## WORK TASK
List the three numbers that stand alone as figures in the text on localizing Node.js code, leaving out digits inside names or abbreviations, and state what each number refers to.

This is episode 10, out of a total 12, in the A Node.JS Holiday Season series from Mozilla’s Identity team. Let’s talk some more localization!
In our previous post “How to Localize Your Node.js service”, we learned how to add i18n-abide to our code.
We wrapped strings in both templates and JavaScript files.
As developers, our work ends there. But the work of getting our prose localized has just begun.
The toolchain
Persona’s Node.js based L10N toolchain is compatible with the larger Mozilla community, but retains the friendliness and flexibility that Node is known for.
The Mozilla project is nearly 15 years old, with one of the biggest (and coolest) L10n communities in Open Source.
As a result, it has many existing tools, sometimes old crotchety tools.
Gettext
GNU Gettext is a toolchain that allows you to localize text from webapps or native apps. When you write your Node.js code and templates, you put in English strings like normal, but each string is wrapped in the function call ‘gettext’.

## SOURCE DATA
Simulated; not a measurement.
{"material": "amorphous Ti₇₁La₁₇Hf₁₂ oxide", "family": "amorphous high-κ oxides", "design": {"base": "Ti", "second": "La", "second_percent": 17, "third": "Hf", "third_percent": 12, "fourth": null, "fourth_percent": 0, "nitrogen": 0}, "nominal_atomic_percent": {"Hf": 4.12, "La": 5.83, "O": 65.69, "Ti": 24.36}, "method": "One cell of this glass, which learned potentials quenched from the melt and DFT then relaxed. One cell's values scatter about the glass's. Springs kept the hot anions from pairing. So fast a quench leaves more disorder than a real glass has, and the composition may really crystallise or unmix. VASP then calculated the cells in r²SCAN+rVV10 at one k-point, without spin. A cell counts as relaxed if no force is over 0.15 eV/Å. A learned potential proposes how the ions follow a strain or a field, and directions in which it slides are pinned. That can leave one cell's modulus a fifth too high. The moduli are Voigt's averages, an upper bound. Neighbours are counted within 1.32 times the cation's usual distance to its three nearest anions, and their means are over the cations. The mean bond length averages each kind of bond's median. The formation energy is from the elements' crystals and molecules, whose runs had their own cutoff and k-meshes, with no correction. The electrons' responses are plain r²SCAN's. The spectrum is of independent electrons on a finer mesh, with the empty bands raised by HSE06's shift. Tauc's line is fitted where α is 30,000 to 200,000 per cm, and no gap is given where it ends well below the cells' lowest transitions. The index is at 633 nm, from ε∞ in a finite field, with that spectrum's dispersion.", "check_against_measurements": {"summary": "Against measurements on dense films and bulk glasses of oxides and oxynitrides, this method's mean error, and its root-mean-square error in a change, were: density 1% low and 5% (45 cases); Young's modulus 18% low and 21% (29 cases); index 1% high and 3% (34 cases); dielectric constant κ 3% low and 37% (76 cases); Tauc gap 13% low and 23% (31 cases, and 1 with no value). Over amorphous materials of all sorts, they were 1% high and 2% for 50 bond lengths, and 1% high and 13% for 53 coordination numbers. No formation energy or thermal conductivity was compared.", "properties": {"density": {"bar": "met", "least_change_taken_as_resolved": "12%"}, "Young's modulus": {"bar": "missed, with an error in a change of 21% (23% among films), against a bar of 11% and 64% for predicting no change", "least_change_taken_as_resolved": "26%"}, "refractive index": {"bar": "missed, with an error in a change of 4.1% among films, against a bar of 3.5% and 19% for predicting no change", "least_change_taken_as_resolved": "7%"}, "dielectric constant κ": {"bar": "missed, with an error in a change of 37% (45% among films), against a bar of 15% and 90% for predicting no change", "least_change_taken_as_resolved": "57%"}, "Tauc gap": {"bar": "missed, with an error in a change of 23%, against a bar of 9% and 39% for predicting no change", "least_change_taken_as_resolved": "26%"}, "mean bond length": {"bar": "missed, with an error in a change of 2.7% among films, against a bar of 2% and 22% for predicting no change", "least_change_taken_as_resolved": "4%"}, "mean coordination number": {"bar": "missed, with an error in a change of 13% (15% among films), against a bar of 10% and 69% for predicting no change", "least_change_taken_as_resolved": "17%"}}}, "atoms_in_the_cell": {"Hf": 4, "La": 6, "O": 67, "Ti": 25}, "density_g_per_cm3": 5.06, "youngs_modulus_gpa": 121.99, "mean_coordination": 6.086, "mean_bond_length_angstrom": 2.09, "formation_energy_ev_per_atom": -3.46, "bulk_modulus_gpa": 116.471, "shear_modulus_gpa": 46.019, "failures": [], "structure_from_the_learned_potential": {"cubic_cell_side_angstrom": 10.789, "positions_angstrom": {"Hf": [[9.933, 5.317, 3.246], [9.525, 0.209, 0.3], [3.536, 1.822, 6.917], [8.285, 2.803, 2.019]], "La": [[6.206, 2.497, 9.162], [2.406, 3.681, 4.098], [8.875, 5.691, 7.719], [2.466, 7.27, 1.135], [4.522, 9.02, 8.304], [8.046, 3.189, 5.418]], "O": [[1.215, 9.216, 2.387], [9.449, 3.289, 3.582], [4.074, 5.554, 1.778], [2.68, 6.358, 3.592], [4.871, 0.197, 10.135], [10.497, 2.02, 8.644], [0.855, 4.214, 2.43], [9.071, 7.37, 3.493], [3.384, 10.157, 4.135], [8.347, 5.435, 4.686], [0.746, 0.417, 0.107], [4.42, 6.499, 7.82], [2.27, 9.795, 9.227], [4.371, 2.971, 2.31], [9.98, 1.521, 6.171], [9.932, 2.152, 0.968], [9.285, 10.051, 3.943], [5.48, 6.981, 5.121], [9.457, 6.014, 10.07], [2.726, 5.511, 6.168], [1.669, 1.688, 2.721], [9.981, 4.042, 6.694], [6.82, 0.829, 4.698], [9.585, 9.196, 1.286], [7.619, 1.822, 7.342], [8.445, 10.343, 6.73], [0.613, 8.048, 10.349], [2.501, 2.312, 0.401], [9.707, 10.087, 9.088], [2.611, 1.874, 8.78], [0.846, 3.982, 10.638], [1.005, 0.063, 4.574], [0.046, 6.801, 1.857], [7.92, 7.222, 0.662], [3.219, 8.176, 5.616], [6.793, 2.993, 3.406], [6.768, 3.382, 0.697], [0.448, 9.857, 6.857], [1.568, 4.28, 8.129], [7.672, 4.389, 9.229], [8.17, 1.128, 9.794], [6.788, 8.874, 4.022], [1.717, 7.56, 7.792], [4.187, 1.992, 4.927], [6.705, 4.901, 6.688], [5.492, 0.329, 2.547], [5.302, 0.91, 7.513], [6.923, 8.734, 8.699], [3.046, 10.592, 6.827], [6.67, 9.322, 1.403], [0.653, 8.259, 4.745], [1.785, 2.492, 6.064], [4.522, 8.058, 2.872], [4.373, 3.668, 10.233], [3.141, 10.516, 1.226], [4.646, 8.314, 0.209], [2.727, 5.689, 9.874], [5.595, 9.54, 6.177], [6.461, 6.36, 2.81], [8.17, 0.719, 1.884], [6.015, 5.807, 0.208], [4.458, 3.61, 7.346], [0.466, 5.504, 4.749], [9.872, 7.776, 8.182], [8.014, 7.619, 6.328], [4.674, 4.657, 4.598], [8.796, 4.746, 1.558]], "Ti": [[9.11, 0.987, 8.183], [9.883, 7.427, 0.435], [7.181, 10.301, 2.947], [2.619, 6.006, 8.051], [1.77, 6.733, 5.087], [8.404, 8.809, 7.805], [2.411, 0.601, 10.303], [2.136, 10.722, 2.869], [10.319, 8.704, 3.176], [4.978, 5.191, 6.488], [0.669, 8.876, 8.665], [0.861, 2.79, 1.278], [0.479, 2.985, 7.272], [6.622, 0.254, 6.378], [2.08, 9.686, 5.657], [10.216, 10.682, 5.521], [4.7, 6.112, 3.499], [7.846, 5.265, 0.027], [5.284, 1.97, 3.495], [6.208, 7.396, 1.255], [4.771, 8.762, 4.587], [7.509, 7.071, 4.65], [4.938, 10.075, 0.848], [2.378, 3.712, 9.81], [5.061, 4.188, 0.961]]}}, "structure_relaxed_by_dft": {"cubic_cell_side_angstrom": 10.779, "positions_angstrom": {"Hf": [[9.931, 5.308, 3.236], [9.546, 0.213, 0.306], [3.527, 1.811, 6.908], [8.274, 2.801, 2.013]], "La": [[6.2, 2.483, 9.155], [2.386, 3.673, 4.091], [8.856, 5.684, 7.714], [2.457, 7.28, 1.148], [4.502, 9.008, 8.29], [8.049, 3.166, 5.405]], "O": [[1.228, 9.186, 2.393], [9.45, 3.271, 3.566], [4.07, 5.554, 1.78], [2.688, 6.372, 3.597], [4.804, 0.218, 10.134], [10.49, 2.021, 8.648], [0.852, 4.217, 2.398], [9.059, 7.35, 3.496], [3.384, 10.131, 4.119], [8.349, 5.413, 4.679], [0.779, 0.424, 0.17], [4.418, 6.502, 7.826], [2.259, 9.802, 9.233], [4.363, 2.968, 2.308], [9.976, 1.52, 6.169], [9.909, 2.164, 0.944], [9.266, 10.029, 3.932], [5.46, 6.971, 5.12], [9.44, 6.013, 10.054], [2.735, 5.519, 6.17], [1.668, 1.696, 2.719], [9.978, 4.046, 6.682], [6.823, 0.809, 4.7], [9.585, 9.192, 1.305], [7.618, 1.806, 7.336], [8.451, 10.332, 6.711], [0.606, 8.037, 10.34], [2.517, 2.329, 0.407], [9.754, 10.096, 9.099], [2.614, 1.873, 8.777], [0.819, 3.954, 10.598], [0.995, 0.052, 4.547], [0.034, 6.808, 1.865], [7.908, 7.216, 0.676], [3.22, 8.173, 5.605], [6.786, 2.979, 3.404], [6.76, 3.385, 0.691], [0.444, 9.859, 6.845], [1.584, 4.273, 8.109], [7.646, 4.39, 9.22], [8.167, 1.111, 9.792], [6.796, 8.846, 4.001], [1.733, 7.574, 7.791], [4.175, 1.974, 4.929], [6.701, 4.894, 6.666], [5.507, 0.331, 2.542], [5.29, 0.899, 7.508], [6.9, 8.825, 8.665], [3.033, 10.581, 6.816], [6.671, 9.323, 1.394], [0.649, 8.241, 4.757], [1.783, 2.488, 6.055], [4.559, 8.055, 2.832], [4.372, 3.679, 10.214], [3.149, 10.501, 1.246], [4.65, 8.313, 0.199], [2.693, 5.695, 9.88], [5.582, 9.531, 6.143], [6.452, 6.331, 2.822], [8.185, 0.714, 1.885], [6.004, 5.812, 0.215], [4.446, 3.606, 7.337], [0.485, 5.481, 4.733], [9.855, 7.777, 8.174], [7.972, 7.593, 6.32], [4.664, 4.642, 4.599], [8.786, 4.751, 1.564]], "Ti": [[9.11, 0.979, 8.196], [9.858, 7.413, 0.43], [7.214, 10.294, 2.96], [2.621, 6.01, 8.055], [1.765, 6.723, 5.101], [8.378, 8.78, 7.744], [2.456, 0.608, 10.313], [2.127, 10.715, 2.867], [10.309, 8.676, 3.16], [4.971, 5.185, 6.487], [0.659, 8.89, 8.673], [0.852, 2.78, 1.259], [0.479, 2.982, 7.266], [6.622, 0.247, 6.387], [2.07, 9.673, 5.644], [10.202, 10.676, 5.51], [4.675, 6.099, 3.506], [7.828, 5.265, 0.031], [5.269, 1.962, 3.489], [6.178, 7.409, 1.274], [4.765, 8.755, 4.582], [7.482, 7.026, 4.614], [4.937, 10.071, 0.858], [2.376, 3.711, 9.798], [5.056, 4.191, 0.959]]}}, "run_times": ["melt and quench on the learned potential PET-MAD-S 1.6 (with VASP's single points, to correct its pressure), 6 runs (99 to 102 atoms): 6,630 to 6,912 s each on 4 vCPUs (AMD EPYC).", "r²SCAN+rVV10 relaxation in VASP, 6 runs (99 to 102 atoms): 363 to 820 s each on 16 vCPUs (AMD EPYC, Intel Xeon).", "r²SCAN response to a field in VASP, 4 runs (99 to 102 atoms): 2,163 to 3,862 s each on 16 vCPUs (AMD EPYC).", "r²SCAN response to a field in VASP (again, by damped steps, as the Born charges had missed their sum rule) (99 atoms): 2,933 s on 16 vCPUs (AMD EPYC).", "r²SCAN+rVV10 force constants in VASP, 4 runs (99 to 102 atoms): 861 to 1,384 s each on 16 vCPUs (AMD EPYC, Intel Xeon).", "r²SCAN+rVV10 elastic constants in VASP, 6 runs (99 to 102 atoms): 1,147 to 2,118 s each on 16 vCPUs (AMD EPYC, Intel Xeon).", "HSE06 levels in VASP, 4 runs (99 to 102 atoms): 240 to 714 s each on 16 vCPUs (AMD EPYC, Intel Xeon).", "r²SCAN optical spectrum in VASP, 4 runs (99 to 102 atoms): 743 to 1,275 s each on 16 vCPUs (AMD EPYC, Intel Xeon)."]}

## RESPONSE TO THIS TASK
- 10: the number of this episode in the A Node.JS Holiday Season series
- 12: the total number of episodes in the series
- 15: the age in years that the Mozilla project has nearly reached